Whether W.B. ever fully acknowledged his debt to his sisters is debatable. The signs are that he didn’t.
Elizabeth, known as Lolly, was a teacher and a publisher. Susan, known as Lily, was an embroiderer. Together they came to be associated with the Celtic Revival.

Let’s consider Elizabeth first. Born in London in 1868, during her growing-up years the Yeats family seemed always to be coming and going between Ireland and England, changing from one house to another. It made for a recognisably unsettled family life.

Elizabeth’s father and her elder brother found her irritating. She was twitchy and energetic. Her nervous mannerisms got on their nerves, and they were intolerant. “My sister Elizabeth and I quarrelled at the edge of the cradle,” W.B. once said, “and are keeping it up to the grave’s edge.”

Elizabeth came to Howth in 1881; two years later she and her sister Susan studied at the Dublin Metropolitan School of Art and at the R.D.S. (Royal Dublin Society).

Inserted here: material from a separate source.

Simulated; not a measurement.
{"material": "amorphous Sc₀.₇Si₀.₃O₁N₀.₄₃ on GaN", "family": "amorphous insulators on GaN and silicon carbide", "design": {"channel": "GaN", "host": "Sc", "guest": "Si", "share": 0.3, "nitrogen": 0.3}, "what": "one cell of amorphous Sc₀.₇Si₀.₃O₁N₀.₄₃", "formula": "Sc32N20O46Si14", "method": "Quenched from the melt with the learned potential PET-MAD, which also gave the vibrations, and relaxed with its cell in r²SCAN (our DFT code). The gap with vibrations is from one snapshot, so its difference from the gap at rest is noisy. A gap is at Γ. It passes over one filled level for every 20 anions, and up to as many empty ones that are spread over fewer than ten atoms. The optical permittivity is from r²SCAN in VASP.", "check_against_measurements": {"summary": "Barriers for holes were compared with 18 photoemission values from three groups, mostly of simple oxides on GaN. A change of insulator within one group's values was 0.63 eV off, against 1.03 eV for predicting no change, but among the metal oxides alone it was hardly better than predicting no change. Barriers for electrons failed the same check (1.6 eV off, no better than no change), and oxynitrides, the interface's own dipole and the other properties are unchecked.", "properties": {"barrier for holes": {"bar": "missed, with an error in a change of 0.63 eV, where 0.5 was allowed and predicting no change gives 1.03", "least_change_taken_as_resolved": "0.65 eV"}}, "failed": {"barrier for electrons": "an error in a change of 1.63 eV, against a bar of 0.50 and 1.60 for predicting no change"}}, "known_limit": "Against 12 measured cases on GaN and SiC, ten of this method's conduction edges were within about 0.8 eV, as often high as low. MgO's was about 3 eV too low, and that of an oxide of Al and Ti 1.5 eV too high. So a change in the barrier for electrons between insulators was no better than predicting none.", "caveats": ["By our own rule, a cell is partly crystallised if its cations' strongest Bragg peak is over half a perfect crystal's. Glassy ones have 0.15 to 0.4 of it, and some lie between.", "The hybrid's gaps of these glasses can miss those of real films by about 2 eV either way. Silica's is 9.9 eV against a measured 8.9 (Afanas'ev and Stesmans, 2000), and MgO's barriers on GaN are 2.3 eV for holes and 0.1 for electrons, against a measured 1.2 and 2.8 (Supardan and colleagues, 2019)."], "quench_ps": 14.4, "partly_crystallised": false, "gap_ev": {"r2scan": 3.351, "hse06": 4.366, "dielectric_dependent_pbe0": 4.974, "dielectric_dependent_pbe0_with_vibrations": 5.101}, "cations": {"Sc": {"anions_around": 5.812, "median_bond_angstrom": 2.161}, "Si": {"anions_around": 4.071, "median_bond_angstrom": 1.693}}, "largest_force_left_ev_angstrom": 0.024, "structure_from_learned_potential": {"lattice_angstrom": [[11.157, 0.0, 0.0], [0.0, 11.157, 0.0], [0.0, 0.0, 11.157]], "sites_fractional": [["N", 0.8088, 0.7842, 0.607], ["O", 0.6548, 0.8507, 0.3795], ["Si", 0.1035, 0.0319, 0.5988], ["Sc", 0.6942, 0.6013, 0.0811], ["Sc", 0.1752, 0.3504, 0.0251], ["O", 0.6754, 0.0969, 0.3534], ["N", 0.978, 0.9544, 0.5449], ["Sc", 0.2696, 0.2146, 0.7728], ["Sc", 0.069, 0.2218, 0.3178], ["O", 0.2607, 0.1865, 0.9693], ["Sc", 0.7056, 0.4108, 0.5394], ["O", 0.4546, 0.019, 0.1381], ["Si", 0.0007, 0.1504, 0.834], ["Sc", 0.9096, 0.088, 0.1281], ["Sc", 0.7992, 0.9712, 0.4329], ["Sc", 0.3801, 0.1018, 0.2881], ["Si", 0.9607, 0.818, 0.6223], ["O", 0.3055, 0.5638, 0.602], ["Sc", 0.7329, 0.6871, 0.4544], ["O", 0.4193, 0.8927, 0.3549], ["O", 0.8655, 0.5389, 0.762], ["O", 0.5525, 0.7492, 0.7389], ["Si", 0.5541, 0.3682, 0.26], ["Sc", 0.1572, 0.0447, 0.0621], ["O", 0.2214, 0.4947, 0.3977], ["O", 0.4021, 0.7945, 0.5599], ["O", 0.1461, 0.1269, 0.4875], ["Sc", 0.4812, 0.6335, 0.2681], ["O", 0.0337, 0.2848, 0.8918], ["O", 0.5022, 0.2308, 0.2315], ["O", 0.5547, 0.9519, 0.547], ["N", 0.6233, 0.4267, 0.1327], ["O", 0.5348, 0.6857, 0.4379], ["O", 0.4722, 0.5213, 0.7791], ["Si", 0.7512, 0.3646, 0.0786], ["Si", 0.5187, 0.8393, 0.4556], ["Sc", 0.7297, 0.6704, 0.7407], ["O", 0.6474, 0.6582, 0.9146], ["N", 0.0047, 0.0463, 0.9477], ["N", 0.3968, 0.1109, 0.4784], ["N", 0.3215, 0.727, 0.2125], ["Sc", 0.9333, 0.87, 0.9643], ["O", 0.7363, 0.6302, 0.2727], ["O", 0.3242, 0.4739, 0.9792], ["N", 0.6549, 0.3546, 0.3776], ["Si", 0.2884, 0.8449, 0.3034], ["Si", 0.3891, 0.4344, 0.8554], ["Sc", 0.4198, 0.0679, 0.9468], ["Si", 0.7906, 0.2031, 0.6415], ["O", 0.0102, 0.6177, 0.242], ["Si", 0.2899, 0.4037, 0.3031], ["O", 0.2314, 0.9735, 0.2536], ["N", 0.2634, 0.2563, 0.338], ["N", 0.9775, 0.8587, 0.7709], ["O", 0.7779, 0.2352, 0.1498], ["Sc", 0.1594, 0.8974, 0.8144], ["Sc", 0.9822, 0.6254, 0.0673], ["N", 0.7438, 0.9739, 0.1024], ["Sc", 0.3853, 0.9766, 0.6191], ["O", 0.3856, 0.076, 0.7678], ["N", 0.5384, 0.8873, 0.9428], ["Sc", 0.4764, 0.6249, 0.6284], ["N", 0.2916, 0.3014, 0.5977], ["O", 0.7634, 0.9124, 0.8731], ["O", 0.2055, 0.4366, 0.1842], ["N", 0.9298, 0.0879, 0.322], ["N", 0.6497, 0.2649, 0.6545], ["O", 0.0943, 0.4469, 0.6204], ["O", 0.4026, 0.705, 0.9431], ["O", 0.8509, 0.2864, 0.5369], ["Sc", 0.4152, 0.8368, 0.076], ["Sc", 0.6215, 0.1112, 0.1542], ["Sc", 0.5815, 0.1377, 0.5062], ["Sc", 0.96, 0.5473, 0.6072], ["N", 0.2078, 0.9236, 0.6287], ["O", 0.0148, 0.9349, 0.1443], ["Sc", 0.8756, 0.5086, 0.2886], ["Si", 0.6649, 0.9702, 0.9662], ["O", 0.2198, 0.7283, 0.7719], ["Sc", 0.179, 0.6176, 0.2846], ["O", 0.8756, 0.8335, 0.3376], ["Sc", 0.6203, 0.2554, 0.8402], ["O", 0.5714, 0.7324, 0.1463], ["O", 0.8458, 0.5371, 0.4696], ["O", 0.7527, 0.0715, 0.5797], ["Sc", 0.7439, 0.8164, 0.2088], ["Si", 0.2793, 0.2076, 0.4844], ["O", 0.1823, 0.7891, 0.3895], ["Sc", 0.8284, 0.9704, 0.7214], ["O", 0.8371, 0.7344, 0.0642], ["N", 0.6069, 0.1136, 0.9564], ["Si", 0.2372, 0.4369, 0.6324], ["O", 0.0788, 0.5076, 0.9615], ["O", 0.0429, 0.7047, 0.5766], ["O", 0.9452, 0.3467, 0.3154], ["O", 0.0806, 0.1962, 0.1413], ["Sc", 0.226, 0.742, 0.5892], ["O", 0.2568, 0.4166, 0.7826], ["O", 0.2786, 0.9377, 0.9737], ["O", 0.4464, 0.3003, 0.8597], ["Sc", 0.2229, 0.6363, 0.9213], ["Sc", 0.8053, 0.2365, 0.3503], ["Sc", 0.9208, 0.4255, 0.8961], ["N", 0.856, 0.4786, 0.0807], ["N", 0.8632, 0.157, 0.7644], ["O", 0.0861, 0.7494, 0.981], ["Si", 0.531, 0.7461, 0.8837], ["O", 0.752, 0.3413, 0.9319], ["N", 0.1107, 0.1114, 0.7326], ["N", 0.4325, 0.4558, 0.2899], ["O", 0.6548, 0.5776, 0.6026], ["Sc", 0.0288, 0.9241, 0.3234]]}, "structure_after_r2scan": {"lattice_angstrom": [[11.071, -0.191, -0.093], [-0.191, 11.068, 0.353], [-0.093, 0.353, 11.252]], "sites_fractional": [["N", 0.797, 0.797, 0.6052], ["O", 0.6492, 0.8511, 0.3728], ["Si", 0.1034, 0.0315, 0.599], ["Sc", 0.6905, 0.599, 0.0845], ["Sc", 0.1723, 0.3424, 0.0263], ["O", 0.6725, 0.0851, 0.3378], ["N", 0.9784, 0.9521, 0.5446], ["Sc", 0.2645, 0.2124, 0.765], ["Sc", 0.0724, 0.2214, 0.3125], ["O", 0.2551, 0.1837, 0.9665], ["Sc", 0.6938, 0.4177, 0.5386], ["O", 0.4491, 0.0186, 0.1342], ["Si", 0.997, 0.1485, 0.8302], ["Sc", 0.9109, 0.0838, 0.1236], ["Sc", 0.7948, 0.965, 0.4364], ["Sc", 0.3782, 0.0984, 0.2894], ["Si", 0.9537, 0.8149, 0.627], ["O", 0.3078, 0.5718, 0.5986], ["Sc", 0.7338, 0.6939, 0.4568], ["O", 0.4172, 0.9034, 0.3586], ["O", 0.87, 0.5504, 0.7691], ["O", 0.5515, 0.7557, 0.7418], ["Si", 0.5609, 0.3628, 0.2578], ["Sc", 0.1578, 0.0396, 0.0626], ["O", 0.2407, 0.4884, 0.396], ["O", 0.4035, 0.8039, 0.5633], ["O", 0.1479, 0.1311, 0.4867], ["Sc", 0.4917, 0.6388, 0.2794], ["O", 0.0298, 0.2844, 0.882], ["O", 0.5043, 0.2247, 0.2337], ["O", 0.5732, 0.9583, 0.5421], ["N", 0.6267, 0.4167, 0.1277], ["O", 0.5302, 0.6902, 0.4501], ["O", 0.4788, 0.5177, 0.7824], ["Si", 0.7516, 0.3609, 0.0738], ["Si", 0.5193, 0.8468, 0.4583], ["Sc", 0.7303, 0.6702, 0.7463], ["O", 0.6479, 0.6631, 0.9182], ["N", 0.0034, 0.0439, 0.9496], ["N", 0.4006, 0.1133, 0.4808], ["N", 0.3248, 0.731, 0.2224], ["Sc", 0.9279, 0.8669, 0.9641], ["O", 0.7148, 0.6205, 0.2764], ["O", 0.3222, 0.4604, 0.9721], ["N", 0.6612, 0.3388, 0.3795], ["Si", 0.2881, 0.8457, 0.3062], ["Si", 0.3884, 0.4259, 0.8528], ["Sc", 0.4168, 0.0766, 0.9443], ["Si", 0.7963, 0.2207, 0.643], ["O", 0.0062, 0.6098, 0.2485], ["Si", 0.2996, 0.4063, 0.2956], ["O", 0.227, 0.9739, 0.2532], ["N", 0.2695, 0.2558, 0.331], ["N", 0.967, 0.8534, 0.7741], ["O", 0.7818, 0.2297, 0.1474], ["Sc", 0.1582, 0.8904, 0.8199], ["Sc", 0.9841, 0.6199, 0.0729], ["N", 0.7428, 0.9719, 0.0988], ["Sc", 0.3955, 0.9787, 0.6253], ["O", 0.3797, 0.0765, 0.7669], ["N", 0.5359, 0.8908, 0.9387], ["Sc", 0.4772, 0.6329, 0.6333], ["N", 0.2969, 0.304, 0.5895], ["O", 0.7614, 0.9188, 0.8719], ["O", 0.2086, 0.4455, 0.1817], ["N", 0.9334, 0.0809, 0.3157], ["N", 0.6449, 0.2546, 0.6454], ["O", 0.0998, 0.4494, 0.6067], ["O", 0.402, 0.7019, 0.9463], ["O", 0.8581, 0.3509, 0.5993], ["Sc", 0.4131, 0.8356, 0.0741], ["Sc", 0.6187, 0.1041, 0.1535], ["Sc", 0.5886, 0.1521, 0.4877], ["Sc", 0.9509, 0.5241, 0.6099], ["N", 0.2109, 0.9269, 0.6331], ["O", 0.0097, 0.9283, 0.1498], ["Sc", 0.8638, 0.5018, 0.2968], ["Si", 0.6648, 0.9742, 0.9625], ["O", 0.2182, 0.7241, 0.7751], ["Sc", 0.1782, 0.6145, 0.2922], ["O", 0.8671, 0.8226, 0.3497], ["Sc", 0.6208, 0.2577, 0.8324], ["O", 0.5707, 0.7351, 0.1431], ["O", 0.8396, 0.5464, 0.4665], ["O", 0.7891, 0.1244, 0.5339], ["Sc", 0.7433, 0.8132, 0.2078], ["Si", 0.285, 0.2103, 0.4803], ["O", 0.1819, 0.7843, 0.3942], ["Sc", 0.8253, 0.9691, 0.7151], ["O", 0.8386, 0.7304, 0.0735], ["N", 0.6081, 0.1168, 0.9532], ["Si", 0.2423, 0.4377, 0.6212], ["O", 0.0794, 0.5033, 0.9665], ["O", 0.0311, 0.701, 0.5887], ["O", 0.9448, 0.3418, 0.3295], ["O", 0.0831, 0.1986, 0.1367], ["Sc", 0.2187, 0.7449, 0.5942], ["O", 0.2602, 0.4092, 0.7719], ["O", 0.2744, 0.936, 0.974], ["O", 0.4452, 0.2913, 0.8609], ["Sc", 0.2237, 0.6302, 0.9261], ["Sc", 0.8069, 0.2187, 0.3423], ["Sc", 0.9225, 0.4285, 0.8971], ["N", 0.8561, 0.4774, 0.0803], ["N", 0.8555, 0.1492, 0.7636], ["O", 0.0887, 0.749, 0.9797], ["Si", 0.5307, 0.75, 0.8856], ["O", 0.7523, 0.3427, 0.9286], ["N", 0.1036, 0.1082, 0.7297], ["N", 0.4466, 0.4554, 0.2854], ["O", 0.655, 0.5772, 0.6105], ["Sc", 0.0257, 0.9155, 0.3276]]}, "run_times": ["r²SCAN and HSE06 on the channel's crystal in our DFT code (4 atoms): 11 s on 16 vCPUs (Intel Xeon).", "melt, quench and vibrations of the glass with PET-MAD, 6 runs (112 atoms): 2,162 to 3,816 s each on 4 vCPUs (AMD EPYC).", "r²SCAN relaxation of the glass in our DFT code, 6 runs (112 atoms): 128 to 988 s each on 16 vCPUs (AMD EPYC, Intel Xeon).", "levels of the glass in our DFT code, once with HSE06 and twice with dielectric-dependent PBE0, 6 runs (112 atoms): 221 to 437 s each on 16 vCPUs (AMD EPYC).", "melt and quench of the insulator on the channel with PET-MAD, 10 runs (298 atoms): 1,197 to 2,655 s each on 16 vCPUs (AMD EPYC, Intel Xeon).", "r²SCAN relaxation of the stack in our DFT code, 10 runs (388 atoms): 313 to 947 s each on 16 vCPUs (AMD EPYC, Intel Xeon)."]}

Back in England Elizabeth trained and worked as an art teacher, and tried her hand at fiction writing. It was only when she wrote and had published four painting manuals that she began to earn some real money. She also studied printing with the Women’s Printing Society in London.

The family returned to Ireland in 1900 and settled in Dublin, and it was there that in 1902 she and her sister Susan joined a friend named Eleanor Gleeson in an Irish craft business that employed only women — the Dun Emer Guild.